The show itself was awesome, even if no one is ever going to replace Tim Curry as the Frank. N. Furter in my eyes. The guy they had did a pretty damn good job though, as did the rest of the cast. I didn't know any of the shout-outs, and no, I did not do the Time Warp because I am lame and shy in crowds, but it was all still great fun. There was, however, a worrying moment at the end of the halftime interval where the lights went out as I was trying to finish my melting ice cream. Eating melting ice cream with a tiny plastic spoon/spatula thing in the dark is not easy, and there's that terrifying moment when you feel something cold and wet hit your shorts and have to hope that it was just condensation off the tub and you don't actually have an embarrasing white stain near your crotch area that will be very hard to explain. Thankfully, it was just condensation. It was the theatre equivalent of the 'popcorn down the top' situation that can arise at the cinema when you take too big a handful of popcorn and it bounces off your face when you try to eat it and ends up lodged in your bra.
Umm... I really hope I'm not the only person that's happened to... Erm... Yeah, moving on...
Anyway, after we successfully navigated our way out of the huge crowd of scarily drunk middle-aged women dressed very innapropriately for their age, we hit a noodle bar for food. And there commenced the ritual taking of Very Silly Pictures. The VSP part of a night out is one of the most important parts. When you are drunk, it tells you the dumb things you did, when you are sober, it tells you how crazy you actually are.
For me, it informed me that I apparently have a hell of a rape-face sometimes, and it reinforced the whole 'schizophrenic goth playboy bunny thing'. Yeah, not so proud of that part...

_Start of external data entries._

Relaxed structures from a DFT study of Sn on S's site in HfS2 (P-3m1)

They can include metastable forms and reference structures, such as a clean host or a free molecule. Learned potentials proposed many of the starting structures, and made any amorphous part.

A periodic cell (Hf18S35Sn, charge -2), relaxed in r2SCAN+rVV10:
54
Lattice="10.8913 0 0 5.4457 9.4321 0 0 0 11.7602" pbc="T T T"
Hf 9.061 3.146 0.008
Hf 12.677 3.106 0.021
Hf 10.892 6.251 0.013
S 3.681 2.049 1.417
S 7.249 2.074 1.421
S 5.447 5.223 1.427
S 9.068 5.27 1.444
S 12.716 5.267 1.434
S 7.295 8.333 1.42
S 10.901 8.369 1.414
S 14.524 8.36 1.411
Sn 10.925 2.069 1.955
S 1.744 1.11 4.44
S 5.442 1.096 4.393
S 9.173 1.125 4.434
S 3.61 4.214 4.449
S 7.285 4.22 4.449
S 12.727 7.343 4.399
S 5.451 7.369 4.445
S 9.067 7.352 4.404
S 10.892 4.2 4.464
Hf 3.625 0.022 5.801
Hf 7.287 0.029 5.768
Hf 10.897 6.325 5.847
Hf 0.008 0.015 5.935
Hf 5.449 3.183 5.856
Hf 9.082 3.174 5.937
Hf 12.695 3.173 5.934
Hf 7.269 6.322 5.873
Hf 14.531 6.317 5.879
S 3.651 2.099 7.282
S 7.234 2.087 7.271
S 5.455 5.266 7.305
S 9.09 5.298 7.323
S 12.696 5.292 7.315
S 7.296 8.396 7.314
S 10.897 8.426 7.252
S 14.481 8.397 7.294
S 10.894 2.117 7.364
S 1.839 1.036 10.312
S 5.449 1.025 10.308
S 9.071 1.037 10.326
S 3.64 4.176 10.323
S 7.274 4.166 10.305
S 10.9 4.176 10.331
S 5.449 7.304 10.293
S 9.09 7.309 10.307
S 12.698 7.314 10.31
Hf 5.429 3.136 11.743
Hf 3.627 6.25 11.744
Hf 7.264 6.267 11.727
Hf 5.459 9.383 11.708
Hf 9.072 9.408 11.75
Hf 12.722 9.412 11.738

A periodic cell (Hf18S35Sn), relaxed in r2SCAN+rVV10:
54
Lattice="10.8913 0 0 5.4457 9.4321 0 0 0 11.7602" pbc="T T T"
Hf 10.926 6.341 0.005
Hf 5.567 3.183 0.06
Hf 7.31 6.318 0.05
Hf 3.726 6.373 0.056
S 3.612 2.13 1.412
S 7.38 2.084 1.427
S 9.145 5.235 1.379
S 12.734 5.21 1.408
S 7.29 8.443 1.386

In any case, we made it home in one piece, and commenced with the evening ritual of tea-making. We were, however, confronted with the two boyfriend figures of the house realising the need for a hierarchy. Mine was here first, but we are now presented with Claire's. The actual confrontation bolied down to this:
Boyfriend #1: We must assert dominance here. Only I may mate with the females!
Boyfriend #2: *cowers*
The funny part here is that Claire's boyfriend is actually 7 years older than mine (and Claire, come to that). I did throw in a comment about male lions humping each other to assert dominance, but they ultimately went with the stag beetle approach and grappled for a while. This, I feel, was not quite as much fun to watch, but then again, our boyfriends already flirt with each other so much that I suppose they don't need any more encouragement.
Did I mention that our household is rather weird? No? Well it is. I'm not sure how my other flatemate copes really.
Welp, I think that's the outing rather neatly summerised. I hope you enjoyed the tale.